In Seattle, securing every new bike lane seems like a "tooth and nail" fight. But across a border to the north, vigorous initial opposition melted away as a connected system took shape.
"In Seattle," David Gutman writes, "every bike lane, whether it's just a painted white line or a fully separated, landscaped bikeway, seems to be fought tooth and nail, in a never-ending battle over precious street space." But in Vancouver, the battle's over. Bike lanes have emerged triumphant.
Weaving together a connected system, rather than simply installing isolated bike-friendly stretches, has been integral to increased use. "As recently as nine years ago, not a single protected bike lane existed in downtown Vancouver. Now, you can stand downtown at the corner of Hornby and Dunsmuir streets, in the heart of the city's financial district, and bike for miles in almost any direction, physically separated from car traffic."
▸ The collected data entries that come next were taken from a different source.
First-principles data

monoclinic NaSbS₂ (C2/c), (0 0 1)-oriented surface, 14.2 Å thin film
functional: LDA
electron affinity: 4.20 eV

C1 Ge1 Si2 (Fmm2), (1 0 0)-oriented surface, 3.5 Å thin film
functional: TM
electron affinity: 4.46 eV

HgSe (Pnma), sheet, 2 layers
functional: HLE16
electron affinity: 5.27 eV

SrGeF (R-3m), (11-20) surface, 4.1 Å film
functional: HSE
electron affinity: 2.53 eV

In2Ti2O7 (C2/m), (110) surface, 15.6 Å film
functional: GGA-PBEsol
electron affinity: 4.27 eV

ordered MoS₀.₅Te₁.₅ (C2/m), 2D form, 4 ML
functional: HLE17
electron affinity: 4.90 eV

Ag1 Cl6 Cr1 Tl2 (C2/m), (0 1 0)-oriented surface, 10.3 Å thin film
functional: GGA-PBEsol
electron affinity: 4.98 eV

H1 I1 Sr1, 2D form
functional: HISS
electron affinity: 2.14 eV

Al2B2P3As (P3m1), (11-20) surface, 8.8 Å film
functional: PBEsol+D3
electron affinity: 4.13 eV

Ag1 Au1 Cs2 Te2 (P6̄m2), (112̄0)-oriented surface, 7.1 Å thin film
functional: HSE
electron affinity: 2.23 eV

wolframite-type MgMoO₄ (P2/c), (1 1 0)-oriented surface, 10.9 Å thin film
functional: GGA-PBEsol
electron affinity: 4.65 eV

Br6 Cu2 Sn1, neutral bromine vacancy (VBr) in a sheet, 36 atoms/cell
functional: r2SCAN+D3(BJ)
electron affinity: 5.62 eV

Two decades ago, motorists and businesses ridiculed Vancouver's halting first attempts. But over time, a "sea change" in public opinion took place as advocates and the city kept pushing bike lanes and studying their effects. Gutman notes that Vancouver cyclists don't have to contend with Seattle's hills. "But with similar weather and a similar culture, the city is pushing forward — haltingly — hoping it can build a network of connected bike lanes as successful as Vancouver's."